McBride Creek is a known habitat for Endangered Species Act (ESA)-listed Lower Columbia River Coho and Steelhead salmon, as well as Coastal Cutthroat Trout and Pacific lamprey. 
In the summer of 2021, the landowners replaced a failed culvert beneath their driveway. The recent construction resulted in a total lack of vegetation on the eastern streambank at both ends of the culvert and a bare spot on the western streambank at the culvert’s outlet. Revegetation at this site will stabilize soil erosion, improve riparian health, and future large wood recruitment. Furthermore, native plant establishment will improve water quality by filtering runoff, increasing groundwater exchange, and providing shade to reduce thermal loading.

Location: The project is located on private land along McBride Creek in Columbia City, OR.

Partners: The Oregon Watershed Enhancement Board (OWEB), Private Landowners (2)

Funding: The Oregon Watershed Enhancement Board (OWEB)

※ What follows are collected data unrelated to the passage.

# Simulated properties of K2TlAgHg2Sb6O18, polymorph F1 (part 1 of 5)

The nominal charges in K2TlAgHg2Sb6O18 are K +1, Tl +1, Ag +1, Hg +1, Sb +5 and O -2. A structure search gave the polymorphs and their orderings their names. “The learned potential” is the interatomic potential of that search. PET-MAD and PET-OMat are open learned potentials, and are named wherever they're used. Our DFT code, like VASP, is a plane-wave DFT code. These logs supplement a report on the compound, whose other calculations supply the inputs that aren't derived here.

F1-1, one ordering of polymorph F1, as relaxed in r²SCAN+rVV10 with no U, in fractional coordinates:
P1; a 7.378, b 10.383, c 12.744, α 114.0, β 106.7, γ 90.1
K 0.238 0.381 0.475
K 0.373 0.520 0.327
K 0.764 0.911 0.531
K 0.050 0.195 0.673
Tl 0.817 0.595 0.321
Tl 0.497 0.280 0.684
Ag 0.578 0.722 0.161
Ag 0.281 0.869 0.006
Hg 0.425 0.608 0.903
Hg 0.675 0.844 0.011
Hg 0.067 0.097 0.116
Hg 0.946 0.970 0.883
Sb 0.928 0.546 0.834
Sb 0.097 0.709 0.165
Sb 0.772 0.371 0.000
Sb 0.266 0.374 0.001
Sb 0.598 0.212 0.166
Sb 0.761 0.377 0.500
Sb 0.431 0.044 0.334
Sb 0.926 0.041 0.335
Sb 0.261 0.877 0.500
Sb 0.431 0.045 0.833
Sb 0.098 0.710 0.665
Sb 0.590 0.706 0.666
O 0.019 0.305 0.999
O 0.015 0.703 0.000
O 0.282 0.570 0.130
O 0.761 0.437 0.873
O 0.157 0.445 0.872
O 0.886 0.565 0.127
O 0.519 0.442 0.000
O 0.522 0.057 0.000
O 0.255 0.186 0.870
O 0.784 0.320 0.136
O 0.385 0.315 0.130
O 0.646 0.185 0.864
O 0.678 0.968 0.334
O 0.679 0.362 0.333
O 0.937 0.232 0.464
O 0.423 0.101 0.202
O 0.802 0.095 0.200
O 0.545 0.235 0.462
O 0.170 0.110 0.319
O 0.168 0.723 0.332
O 0.917 0.852 0.202
O 0.432 0.990 0.465
O 0.050 0.985 0.464
O 0.310 0.854 0.204
O 0.342 0.634 0.665
O 0.343 0.029 0.666
O 0.603 0.897 0.796
O 0.081 0.773 0.537
O 0.473 0.767 0.535
O 0.220 0.899 0.798
O 0.852 0.790 0.681
O 0.836 0.389 0.667
O 0.585 0.520 0.535
O 0.106 0.648 0.794
O 0.715 0.650 0.797
O 0.966 0.524 0.534
K has 6 O at 2.57–2.79 Å; Tl has 5 or 6 O at 2.52–3.00 Å (uncounted ones from 3.08); Ag has 6 O at 2.47–2.83 Å; Hg has 3 or 6 O at 2.38–2.91 Å (uncounted ones from 2.96); Sb has 6 O at 1.95–2.04 Å.
By those neighbours, the K polyhedra share corners with one another and form chains; no two Tl share an anion; the Ag polyhedra share corners with one another and form isolated groups; the Hg polyhedra share corners with one another and form isolated groups; the Sb polyhedra share corners with one another and form a three-dimensional network. All the bonds between cations and anions together form a three-dimensional network.

F1-26, an ordering of polymorph F1, as relaxed in r²SCAN+rVV10 with no U, in fractional coordinates:
P1; a 7.363, b 10.400, c 12.742, α 65.9, β 73.3, γ 90.0
K 0.753 0.621 0.489
K 0.619 0.481 0.328
K 0.119 0.441 0.328
K 0.253 0.139 0.489
Tl 0.040 0.826 0.695
Tl 0.541 0.727 0.696
Ag 0.240 0.127 0.001
Ag 0.736 0.121 0.001
Hg 0.432 0.242 0.119
Hg 0.552 0.365 0.881
Hg 0.933 0.889 0.119
Hg 0.051 0.004 0.881
Sb 0.068 0.457 0.836
Sb 0.903 0.292 0.167
Sb 0.232 0.625 0.002
Sb 0.732 0.622 0.002
Sb 0.403 0.790 0.167
Sb 0.239 0.625 0.501
Sb 0.571 0.955 0.337
Sb 0.071 0.957 0.337
Sb 0.739 0.123 0.501
Sb 0.568 0.956 0.836
Sb 0.906 0.291 0.667
Sb 0.406 0.292 0.667
O 0.983 0.692 0.000
O 0.983 0.299 0.001
O 0.718 0.430 0.131
O 0.245 0.564 0.871
O 0.855 0.568 0.865
O 0.119 0.432 0.129
O 0.484 0.558 0.998
O 0.482 0.949 0.001
O 0.745 0.815 0.872
O 0.219 0.688 0.132
O 0.618 0.687 0.129
O 0.355 0.815 0.866
O 0.328 0.038 0.325
O 0.325 0.638 0.335
O 0.064 0.769 0.468
O 0.581 0.898 0.205
O 0.191 0.898 0.206
O 0.454 0.767 0.466
O 0.828 0.887 0.325
O 0.826 0.276 0.334
O 0.081 0.146 0.204
O 0.564 0.012 0.468
O 0.954 0.017 0.466
O 0.692 0.145 0.206
O 0.651 0.363 0.676
O 0.658 0.973 0.669
O 0.395 0.103 0.798
O 0.915 0.233 0.537
O 0.532 0.236 0.536
O 0.782 0.102 0.799
O 0.151 0.210 0.677
O 0.158 0.608 0.669
O 0.415 0.479 0.537
O 0.895 0.350 0.797
O 0.283 0.349 0.799
O 0.032 0.477 0.536
K has 6 O at 2.56–2.73 Å; Tl has 4 O at 2.55–3.05 Å; Ag has 6 O at 2.57–2.66 Å; Hg has 4 or 5 O at 2.48–2.98 Å (uncounted ones from 2.99); Sb has 6 O at 1.96–2.01 Å.
By those neighbours, the K polyhedra share corners with one another and form chains; no two Tl share an anion; the Ag polyhedra share corners with one another and form chains; the Hg polyhedra share corners with one another and form isolated groups; the Sb polyhedra share corners with one another and form a three-dimensional network. All the bonds between cations and anions together form a three-dimensional network.

A calculation below may use another cell or other axes, or relax the structure again.

## Charges and bonding of K2TlAgHg2Sb6O18 in polymorph F1

Values are weighted means over 2 orderings of this polymorph, ordering F1-1 (P1) (70%) and ordering F1-26 (P1) (29%), which together stand for 99% of its weight at 300 K. Each one's share includes the orderings that it stands for, which have no DFT of their own.

Bader's analysis divides space at the surfaces across which the electron density has no gradient, so that each nucleus has a basin. The basins were found in the density of all electrons, rebuilt from the projector-augmented waves, with the weights of Yu and Trinkle in critic2. The smooth valence density was then added up in them, since a grid can't resolve the cusps at the nuclei.

### Ordering F1-1 (P1)

The cell has 60 atoms, and these vectors in Å, which fix the axes x, y and z and all fractional coordinates: a₁ = (7.3781, 0.0023, -0.0031); a₂ = (-0.0222, 10.3833, -0.0023); a₃ = (-3.6871, -5.1875, 11.0477). The density is that of r²SCAN+rVV10 in VASP at 600 eV, on a 3×2×2 mesh of k-points, and is tabulated on a grid of 108×150×192 points.

Pb8 -0.00569 -0.00073 0.00379
Pb9 0.00405 -0.00549 -0.00059
Pb10 -0.00103 0.00176 -0.00149
Pb11 0.00247 0.00074 -0.00009

O1 moved by -0.01500 0.00000 -0.00001
O1 0.10494 0.01184 0.01379
O2 0.00252 0.00878 -0.00408
O3 -0.00068 -0.00287 0.00316
O4 0.01255 -0.00028 -0.00955
K1 -0.00079 -0.00046 -0.00135
K2 0.00180 -0.00077 -0.00134
K3 0.00027 0.00024 0.00138
K4 0.00014 0.00057 0.00214
K5 -0.00056 -0.00111 -0.00059
K6 0.00139 -0.00088 -0.00147
K7 0.00046 0.00281 0.00033
K8 0.00042 0.00070 0.00042
K9 0.00063 -0.00171 -0.00038
K10 0.00110 -0.00023 0.00083
K11 0.00007 0.00039 0.00163
K12 0.00234 -0.00197 -0.00073
K13 0.00032 0.00140 0.00092
K14 -0.00092 -0.00155 -0.00007
K15 0.00000 -0.00100 0.00068
K16 0.00247 0.00066 0.00091
Ca1 -0.02668 -0.02014 -0.00121
Br1 -0.00096 -0.00106 0.00059
Br2 -0.00095 0.00096 -0.00119
Br3 -0.00048 0.00008 -0.00313
Br4 0.00231 0.00534 -0.00098
Br5 -0.00313 0.00254 0.00268
Br6 -0.00555 -0.00182 0.00128
Br7 -0.00093 0.00064 0.00048
Br8 0.00033 0.00054 0.00010
Br9 0.00061 0.00684 -0.00086
Br10 0.00192 -0.00153 0.00154
Br11 -0.00079 0.00046 -0.00232
Br12 0.00592 -0.00565 0.00118
Br13 -0.00032 0.00071 -0.00017
Br14 -0.00083 0.00161 0.00228
Br15 0.00062 -0.00274 -0.00050
Br16 -0.00072 -0.00102 -0.00101
Br17 0.00370 -0.00154 -0.00368
Br18 -0.00125 0.00309 0.00042
Br19 -0.00032 -0.00132 0.00103
Br20 -0.00325 -0.00313 0.00228
Br21 0.00018 0.00060 -0.00038
Br22 -0.00066 -0.00159 0.00065
Br23 -0.00034 0.00167 -0.00125
Br24 -0.00038 0.00129 0.00010
Br25 0.00028 0.00006 0.00043
Br26 0.00268 -0.00298 0.00697
Br27 -0.00089 -0.00012 0.00068
Br28 -0.00012 -0.00006 0.00054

Awarded Amount: $14,493.00

Project Timeframe: February 2022 - January 2024 



In February 2021, the culvert "boxcar" installed beneath the landowners' driveway failed. Later that year, the crossing was replaced with a bottomless arch culvert, which met OR. Department of Forestry fish passage standards. The SWCD was contacted to assist with the revegetation of areas disturbed by the construction activities. This included ~ 1 acre of riparian area around McBride Creek.

Work Done:

The Columbia SWCD oversaw the restoration of disturbed areas due to culvert replacement by planting native plants and conducting weed treatments. This work focused on McBride Creek, an important habitat for salmon, including the ESA-listed Lower Columbia River Coho. Planting native trees along the stream will provide shade, lower water temperatures, and contribute organic material to the ecosystem. Increasing native plant diversity supports climate resilience and wildlife habitat. The project also aimed to improve water quality by using native filtration species and seeding drainage paths with native grasses and ferns for stability.

In Summary:

The goal of this project was to replant recently disturbed areas caused by road and culvert replacement work. The Columbia SWCD oversaw the installation of ~2,200 plants along a streambank on McBride Creek. As a part of this project, weed treatments were performed on Himalayan and English ivy throughout ~1 acre along the streambanks. Native sedges and rushes were installed as a filter strip for runoff from a drainage pipe beneath Smith Road, that flowed directly into McBride Creek. The problems addressed include lack of streamside vegetation, encroachment of invasive vegetation in riparian and forest areas, lack of biodiversity, and water quality concerns.